Stateless operation.
map
map transforms each input record into a new key-value pair by applying a user-specified function to both the key and value.
Stateless, key-changing operation.
mapValues
mapValues applies a function to the value of each input record, producing a new value while keeping the key unchanged.
Stateless operation.
flatMap
flatMap transforms each input record into zero or more key-value pairs, effectively allowing one input record to produce multiple output records.
Stateless, key-changing operation.
flatMapValues
flatMapValues applies a transformation function to each value, potentially producing multiple output values for each input record, while retaining the same key.
Stateless operation.
process
process allows custom processing of each record through a user-defined Processor API, enabling complex transformations and interactions with state stores.
Potentially stateful and/or key-changing operation.
processValues
processValues is a specialized operation that applies custom processing logic only to the values of records, while keeping the keys unchanged.
Potentially stateful operation.
transformValues
transformValues applies a stateful or stateless transformation function to the values of input records, offering flexibility in modifying the data flow.
Stateful operation (KTable).
Note: transform
& transformValues
also exist for KStream, but are deprecated. Use process
/processValues
instead.
split
split splits a KStream into multiple branches based on a user-defined predicate, allowing different parts of the stream to be processed separately.
Stateless operation.
merge
merge merges two or more KStreams into a single stream, combining records from all input streams into one output stream.
Stateless operation.
join
join combines records from two KStreams or a KStream and a KTable, matching records with the same key within a defined time window.
Stateful operation.
join (key-changing) allows records with non-matching keys to be joined by applying a custom key-changing logic, enabling joins beyond simple key equality.
Stateful, key-changing operation.
repartition
repartition redistributes records across partitions based on a new key, ensuring even distribution of data across the stream processing instances.

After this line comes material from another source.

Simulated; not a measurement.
{"series": "Adatoms on Cu(100) with Pd in a quarter of its top layer", "what_changes": "the adatom", "about": "These values are gathered from the members' own records, and the series may have further members that aren't given here. A pair of members is compared in the methods that have both. The methods disagree on it if two put it in opposite orders, each by more than any stated margin, and it's otherwise too close to tell if one is within that margin. Signs are counted likewise. A percentage is null where the mean size is within the margin. Agreement between methods doesn't show that they're right.", "quantities": [{"quantity": "barrier for hopping, in the easiest direction, in eV", "methods_and_checks": ["Plane-wave PAW in the DFT code. Sites and paths were searched on a learned potential that was corrected to each member's first method, and were converged in every semilocal one, while any hybrid's values are single points. A barrier for hopping is the highest saddle on the lowest route that was found from the adatom's lowest site to a copy of it, less that site's energy. On flat faces, mostly of metals, r²SCAN+rVV10's barriers have a median error of 28% against 84 measurements, which misses our mark of 20%. No strained, capped, alloyed or partly covered metal was among them."], "members": [{"member": "Cu", "r²SCAN+rVV10": 0.63, "PBEsol": 0.635, "RPBE": 0.51}, {"member": "Mo", "r²SCAN+rVV10": 0.451, "PBEsol": 0.628, "RPBE": 0.465}, {"member": "Ru", "r²SCAN+rVV10": 0.801, "PBEsol": 0.984, "RPBE": 0.807}], "agreement": {"margin": 0.02, "all methods": {"on_each_member's_sign": {"agree": 3, "disagree": 0}, "on_each_pair's_order": {"agree": 2, "disagree": 0, "too_close_to_tell": 1}}, "PBEsol against r²SCAN+rVV10": {"on_each_member's_sign": {"agree": 3, "disagree": 0}, "on_each_pair's_order": {"agree": 2, "disagree": 0, "too_close_to_tell": 1}, "mean_difference": 0.122, "mean_absolute_difference_as_percent_of_the_mean_size": 19.4, "mean_absolute_difference_in_changes_between_members_as_percent_of_their_mean_size": 50.9}, "RPBE against r²SCAN+rVV10": {"on_each_member's_sign": {"agree": 3, "disagree": 0}, "on_each_pair's_order": {"agree": 3, "disagree": 0}, "mean_difference": -0.0333, "mean_absolute_difference_as_percent_of_the_mean_size": 7.4, "mean_absolute_difference_in_changes_between_members_as_percent_of_their_mean_size": 38.3}}}, {"quantity": "barrier for exchange with a surface atom, in eV", "methods_and_checks": ["Plane-wave PAW in the DFT code. Sites and paths were searched on a learned potential that was corrected to each member's first method, and were converged in every semilocal one, while any hybrid's values are single points. In an exchange the adatom takes a surface atom's place, and that atom becomes the adatom. On flat faces, mostly of metals, r²SCAN+rVV10's barriers have a median error of 28% against 84 measurements, which misses our mark of 20%. No strained, capped, alloyed or partly covered metal was among them."], "members": [{"member": "Cu", "r²SCAN+rVV10": 0.908, "PBEsol": 0.956, "RPBE": 0.847}, {"member": "Mo", "r²SCAN+rVV10": 0.812, "PBEsol": 0.529, "RPBE": 0.584}, {"member": "Ru", "r²SCAN+rVV10": 0.796, "PBEsol": 0.636, "RPBE": 0.595}], "agreement": {"margin": 0.02, "all methods": {"on_each_member's_sign": {"agree": 3, "disagree": 0}, "on_each_pair's_order": {"agree": 2, "disagree": 0, "too_close_to_tell": 1}}, "PBEsol against r²SCAN+rVV10": {"on_each_member's_sign": {"agree": 3, "disagree": 0}, "on_each_pair's_order": {"agree": 2, "disagree": 0, "too_close_to_tell": 1}, "mean_difference": -0.132, "mean_absolute_difference_as_percent_of_the_mean_size": 19.5, "mean_absolute_difference_in_changes_between_members_as_percent_of_their_mean_size": 295.5}, "RPBE against r²SCAN+rVV10": {"on_each_member's_sign": {"agree": 3, "disagree": 0}, "on_each_pair's_order": {"agree": 2, "disagree": 0, "too_close_to_tell": 1}, "mean_difference": -0.163, "mean_absolute_difference_as_percent_of_the_mean_size": 19.5, "mean_absolute_difference_in_changes_between_members_as_percent_of_their_mean_size": 149.1}}}, {"quantity": "adsorption energy, in eV", "methods_and_checks": ["Plane-wave PAW in the DFT code. Sites and paths were searched on a learned potential that was corrected to each member's first method, and were converged in every semilocal one, while any hybrid's values are single points. An adsorption energy is from the clean slab and the free atom, and is negative where the atom binds. Against 26 measured adsorption energies of metal atoms, nearly all on metals, r²SCAN+rVV10's median error is 26% (0.53 eV; always guessing the measured median gives 15%), and it binds too strongly in 21. That misses our mark of 10%."], "members": [{"member": "Cu", "r²SCAN+rVV10": -3.413, "PBEsol": -3.373, "RPBE": -2.498}, {"member": "Mo", "r²SCAN+rVV10": -2.747, "PBEsol": -3.282, "RPBE": -2.263}, {"member": "Ru", "r²SCAN+rVV10": -3.79, "PBEsol": -4.418, "RPBE": -3.091}], "agreement": {"margin": 0.02, "all methods": {"on_each_member's_sign": {"agree": 3, "disagree": 0}, "on_each_pair's_order": {"agree": 3, "disagree": 0}}, "PBEsol against r²SCAN+rVV10": {"on_each_member's_sign": {"agree": 3, "disagree": 0}, "on_each_pair's_order": {"agree": 3, "disagree": 0}, "mean_difference": -0.374, "mean_absolute_difference_as_percent_of_the_mean_size": 12.1, "mean_absolute_difference_in_changes_between_members_as_percent_of_their_mean_size": 64.0}, "RPBE against r²SCAN+rVV10": {"on_each_member's_sign": {"agree": 3, "disagree": 0}, "on_each_pair's_order": {"agree": 3, "disagree": 0}, "mean_difference": 0.699, "mean_absolute_difference_as_percent_of_the_mean_size": 21.1, "mean_absolute_difference_in_changes_between_members_as_percent_of_their_mean_size": 41.3}}}]}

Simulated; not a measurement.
{"formula": "GaAlN2", "space_group": "P3m1", "property": "point defect", "of": {"defect": "N on Al's site"}, "method": {"name": "HSE06 supercell at one k-point, with the atoms held where r²SCAN left them after a search in PBEsol, and corrected for its size", "program": "VASP 6.6.1, with our DFT code for the band gap and the permittivities, and pydefect 0.10.1 for the correction", "known_error": "This sort of defect wasn't checked systematically, but donors' levels deeper than 0.1 eV were 0.3 eV from measured ones on average, and anion vacancies' 0.5 eV."}, "notes": ["Charges from +2 to −4 were calculated, in a supercell of 64 atoms whose images lie 9.8 Å apart. There, at one mean-value k-point, away from Γ, VASP relaxed 28 defect structures with PBEsol, and then, with r²SCAN, the best at each charge that the defect held. A relaxation stops, often at its first step in the second functional, once it is predicted to gain under 4 meV more in the first or 8 meV in the second, and that gain is counted. One that runs out of steps may have up to 50 meV left. The size correction (after Kumagai and Oba) uses a static permittivity of 8.6 to 9.7 by axis.", "VASP then ran HSE06 on six of the defect's structures and on the perfect cell, with the atoms held. Those are the states that were stable in r²SCAN or might become so, and the hybrid hasn't tested any other charge. The valence-band top is the perfect cell's highest level, moved by r²SCAN's step from its k-point to the true top, and the gap of 4.2 eV is HSE06's by our DFT code.", "Only the nearest neighbours are listed, so longer bonds may be left out.", "The remaining notes are on the crystal's structure and ground state.", "The gap in r²SCAN is typically 20 to 30% too narrow, by our tests."], "caution": "Some of these results are doubtful; see the notes after them.", "values": {"host_band_gap_eV": 4.21, "stable_charges": null, "transition_levels": [{"charges": "+2/+1", "above_valence_band_eV": 0.65, "below_conduction_band_eV": 3.57}, {"charges": "+1/0", "above_valence_band_eV": 1.86, "below_conduction_band_eV": 2.36}, {"charges": "0/-2", "above_valence_band_eV": null, "below_conduction_band_eV": null}, {"charges": "-2/-3", "above_valence_band_eV": null, "below_conduction_band_eV": null}]}, "structure": {"cell": {"a": 3.143, "c": 5.093}, "sites": [["Ga", "1a", 0, 0, 0], ["Al", "1b", "1/3", "2/3", 0.498], ["N", "1a", 0, 0, 0.3851], ["N", "1b", "1/3", "2/3", 0.8698]], "relaxed_in": "r²SCAN", "starting_structure": "a calculated one from the Materials Project"}, "ground_state": {"method": "r²SCAN", "program": "our DFT code", "energy_above_hull_meV_per_atom": 8, "magnetic_order": "none"}, "notes_on_the_results": {"notes": ["The study in r²SCAN has these doubts. A separate search, for the crystal's doping limits, found this defect lower, with a formation energy at the valence-band top of 17.97 eV at a charge of −3. So which charges are stable isn't settled, nor is any level or energy that this undercuts. The hybrid ran only on its structures, so a level beside a charge of −2 and −3 isn't settled here either.", "As the Fermi level rises through the gap, the defect's charge seems to go from +2 to +1, then 0, then −2, then −3. (+2/+1) lies 0.65 eV above the valence-band top and 3.57 eV below the conduction-band bottom. (+1/0) lies 1.86 eV above the valence-band top and 2.36 eV below the conduction-band bottom. (0/−2) isn't settled, and came out 2.83 eV above the valence-band top and 1.38 eV below the conduction-band bottom. It takes more than one electron at once, but there the charge −1 lies 0.01 eV higher, so near that a negative U isn't shown. (−2/−3) isn't settled, and came out 3.94 eV above the valence-band top and 0.28 eV below the conduction-band bottom.", "Counting from the valence-band top, the study from r²SCAN's energies, in the same gap, has (+2/+1) at 0.84 eV; (+1/0) at 1.93 eV; (0/−1) at 2.46 eV; (−1/−2) at 3.16 eV; (−2/−3) at 3.94 eV. Not all of that study's levels are settled.", "At a charge of +2, it has 3 N at 1.40 to 1.46 Å, where Al had 4 N at 1.90 Å (of which 1 N is now 2.38 Å away), and lies 0.4 Å off the site. At a charge of +1, with one unpaired electron and 76% of the atoms' spin on two N, it has 3 N at 1.47 to 1.51 Å, where Al had 4 N at 1.90 Å (of which 1 N is now 2.48 Å away), and lies 0.4 Å off the site. At a charge of 0, it has 3 N at 1.49 to 1.57 Å, where Al had 4 N at 1.90 Å (of which 1 N is now 3.11 Å away), and lies 1.0 Å off the site. At a charge of −2, it has 1 N at 1.28 Å, where Al had 4 N at 1.90 Å (of which 3 N are now 2.84 to 3.72 Å away), and lies 1.9 Å off the site, and 2 N atoms have moved 0.6 to 0.7 Å off their sites. At a charge of −3, with one unpaired electron and 86% of the atoms' spin on two N, it has 1 N at 1.38 Å, where Al had 4 N at 1.90 Å (of which 3 N are now 2.86 to 3.69 Å away), and lies 1.9 Å off the site, and 2 N atoms have moved 0.6 to 0.7 Å off their sites.", "At a charge of −2, HSE06 leaves a force of 1.7 eV/Å, net of any in the perfect cell, on an atom, so that state might gain up to some tenths of an eV by relaxing.", "That near the conduction-band bottom, and at so high a charge, (−2/−3) may not lie in the gap at all, given the error of the correction for the cell's size.", "HSE06 often makes so wide a gap too narrow, by a few tenths of an eV or, in the widest, by over 2 eV, so levels may lie further from one edge or both than is given, and one just inside the true gap may be missed."]}, "run_times": {"this_property": ["Our DFT code, r²SCAN single point (4 atoms, 243 k-points): 3 s on 4 vCPUs (AMD EPYC 9R45).", "Our DFT code, HSE06 single point (4 atoms, 144 k-points): 5 s on 16 vCPUs (AMD EPYC).", "Our DFT code, r²SCAN single point with band energies (4 atoms, 450 k-points, bands at 4 k-points): 4 s on 4 vCPUs (AMD EPYC).", "Our DFT code, r²SCAN DFPT Γ-point phonons, permittivity and Born charges with their ground state (4 atoms, 243 k-points, further k-points of its own for the field's response): 25 s on 4 vCPUs (Intel Xeon Platinum 8259CL).", "pydefect, finite-size charge corrections, 33 runs: 2 to 3 s each on 4 vCPUs, summing to 67 s.", "Its runs, timed or not, include those on the perfect crystal, and the semilocal search for the defect's structures."]}}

Stateless, key-changing operation.
selectKey
selectKey changes the key of each record by applying a user-defined function, allowing repartitioning based on a new key.
Stateless, key-changing operation.
groupBy
groupBy groups records by a new key, typically used before performing stateful operations such as aggregations.
Stateless, key-changing operation.
reduce / aggregate
reduce / aggregate combines records sharing the same key into a single result using either a reduction or aggregation function.
Stateful operation.
count
count counts the number of records for each key, resulting in a KTable where each key holds the current count of records.
Stateful operation.
peek
peek allows inspecting or logging each record passing through the stream without modifying the stream or producing any output.
Stateless operation.
forEach
forEach applies a side-effect operation to each record, such as logging or interacting with external systems, without producing a new stream.
Stateless, terminal operation.